Here's the whole shirt; you can see the little heart-shaped strengthening I put at the base of the neckline. The collar is not stiff at all, but I guess it would be covered by a neck-cloth anyway.


Close-up of the heart. Probably I could have reinforced this much better, though.


Top of the sleeve. The inside of the seam is properly flat-felled along the top of the shoulder, but not along the sleeve. There I just zig-zagged the edges and sewed them to the main fabric, which is sloppier, but it's harder to flat-fell the seam when the sleeve fabric is gathered. The description I went by said to have a sleeve binder, which is basically a piece of fabric sewn onto the inside and covering the seam. But alas, I was too lazy for that.

In general one thing I regret is being too stingy with the breadth of the strips of fabric left on the inside seams, so that it was in some places difficult to flat-fell them! Why on earth, when I had so much fabric and the shirt is so loose, did I do it that way?


The outside of the cuff.


The inside of the cuff; this is hand-sewn. Should I have done a back-stitch instead? I don't know.

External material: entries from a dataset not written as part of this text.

First-principles data

1. GeSiO4 in Pmn21, (100) surface, 7.0 Å film: PBE (remark: doubtful: it includes the strain energy of another functional's geometry) surface energy σ 2.21 J m-2
2. Ca4PSbO(100) surface in I4mm, t_film = 9.1 Å: PBEsol surface energy σ 0.82 J m-2
3. CoW(11-20) surface in P-6m2, t_film = 8.1 Å: PBEsol surface energy σ 3.01 J m-2
4. TiSi in Cmmm, (010) surface, 6.2 Å film: r2SCAN surface energy σ 1.15 J m-2
5. AuPt3(111) surface in Pm-3m, t_film = 4.6 Å: EAM (force field) surface energy σ 1.69 J m-2
6. TaNbAl6 in C2/m, (010) surface, 7.7 Å film: PET-OMat-S (machine-learned potential) surface energy σ 1.92 J m-2
7. CdPbTe2(11-20) surface in R-3m, t_film = 4.4 Å: LDA (remark: doubtful: it includes the strain energy of another functional's geometry) surface energy σ 0.27 J m-2
8. Mo2N in R-3m, (10-11) surface, 12.3 Å film: rVV10 (remark: doubtful: it includes the strain energy of another functional's geometry) surface energy σ 2.56 J m-2
9. zinc-blende ZnS(110) surface, t_film = 3.8 Å: PBEsol+D3 (remark: doubtful: it includes the strain energy of another functional's geometry) surface energy σ 0.64 J m-2
10. ZrHfSiGe(100) surface in Pmn21, t_film = 5.7 Å: PBE (remark: doubtful: it includes the strain energy of another functional's geometry) surface energy σ 1.63 J m-2
11. PtPdF6(11-20) surface in R-3, t_film = 7.9 Å: PET-MAD-S 1.6 (machine-learned potential) surface energy σ 0.71 J m-2
12. AlIn2Sb3(100) surface in I-4m2, t_film = 4.5 Å: SevenNet-0 (machine-learned potential) surface energy σ 0.30 J m-2
13. NbPSe in Immm, (001) surface, 12.4 Å film: r2SCAN surface energy σ 1.05 J m-2
14. Al2Li3(0001) surface in R-3m, t_film = 14.1 Å: PET-OMat-S (machine-learned potential) surface energy σ 1.80 J m-2
15. zinc-blende boron nitride(110) surface, t_film = 7.7 Å: WC (remark: doubtful: it includes the strain energy of another functional's geometry) surface energy σ 3.14 J m-2
16. nickel(001) surface, t_film = 5.3 Å: r2SCAN surface energy σ 2.60 J m-2 [experimental value: Ni (Fm-3m): mean surface energy = 1.73 J/m²]
17. LaLi3CSe(11-20) surface in P3m1, t_film = 6.1 Å: AM05 (remark: doubtful: it includes the strain energy of another functional's geometry) surface energy σ 0.84 J m-2
18. GeSc2SeTe3(010) surface in Imm2, t_film = 8.7 Å: PET-MAD-S 1.6 (machine-learned potential) surface energy σ 0.29 J m-2
19. SnTiO4(010) surface in Cmmm, t_film = 10.1 Å: rev-vdW-DF2 (remark: doubtful: it includes the strain energy of another functional's geometry) surface energy σ 1.02 J m-2
20. dicesium tin hexaiodide double perovskite(111) surface, t_film = 13.3 Å: PBEsol surface energy σ 0.06 J m-2
21. Ga3In2N2As3(100) surface in Imm2, t_film = 7.8 Å: PBE surface energy σ 0.48 J m-2
22. Sc2CS(11-20) surface in P3m1, t_film = 5.7 Å: PBE surface energy σ 0.86 J m-2
23. Ag3Sb in Pmmn, (100) surface, 4.9 Å film: PET-OMat-S (machine-learned potential) surface energy σ 0.45 J m-2
24. Ti2ZrN3(100) surface in C2/m, t_film = 19.6 Å: PET-OMat-S (machine-learned potential) surface energy σ 0.92 J m-2
25. LiSbTe2(10-10) surface in P-3m1, t_film = 14.8 Å: PBE (remark: doubtful: it includes the strain energy of another functional's geometry) surface energy σ 0.24 J m-2
26. Ga2Sc2Li(100) surface in P4/mbm, t_film = 10.3 Å: PBE surface energy σ 1.35 J m-2
27. B1 zinc monoxide(001) surface, t_film = 4.3 Å: rSCAN (remark: doubtful: it includes the strain energy of another functional's geometry) surface energy σ 0.85 J m-2
28. rutile vanadium(IV) oxide(100) surface, t_film = 9.1 Å: PET-OMat-S (machine-learned potential) surface energy σ 1.03 J m-2
29. Mn2PAs(010) surface in Pmc21, t_film = 17.7 Å: AM05 (remark: doubtful: it includes the strain energy of another functional's geometry) surface energy σ 2.26 J m-2
30. MnP-type vanadium monoarsenide(001) surface, t_film = 9.4 Å: MACE-MPA-0 (machine-learned potential) surface energy σ 1.40 J m-2
31. In2ScAlAs4 in P3m1, (11-20) surface, 8.4 Å film: LDA (remark: doubtful: it includes the strain energy of another functional's geometry) surface energy σ 0.67 J m-2
32. ZnReHf2(110) surface in Fm-3m, t_film = 6.9 Å: PBEsol surface energy σ 2.10 J m-2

The gusset at the neck. I like this construction! But here you can see my difficulties with flat-felling a seam when it suddenly divides into two...


The gusset under the arm. These seams are also not properly flat-felled, I zig-zagged them on the machine and then sewed them by hand to the main fabric. I'm not that used to sewing by hand, and am not sure I did it in the best way. But at least there are no strains on those seams, so it shouldn't be that important.

I can see how hand-sewing is neater in some ways, though, and probably looks very pretty when you're experienced at it. Like, on the machine I usually start by backing up a bit and then going forward, to secure the end of the seam, and it can make for an ugly bit of seam when you do that, with thread ends that you cut off on the outside, instead of securing them on the inside. Of course it doesn't matter on a seam which attaches two pieces of fabric, which won't be visible, but on hems and on flat-felling it's visible.


The little gusset where the shirttails divide. It looks a bit weird--surely it's not meant to bulge out like that?

Okay, I'll give up and make a sewing tag. Three posts make a tag...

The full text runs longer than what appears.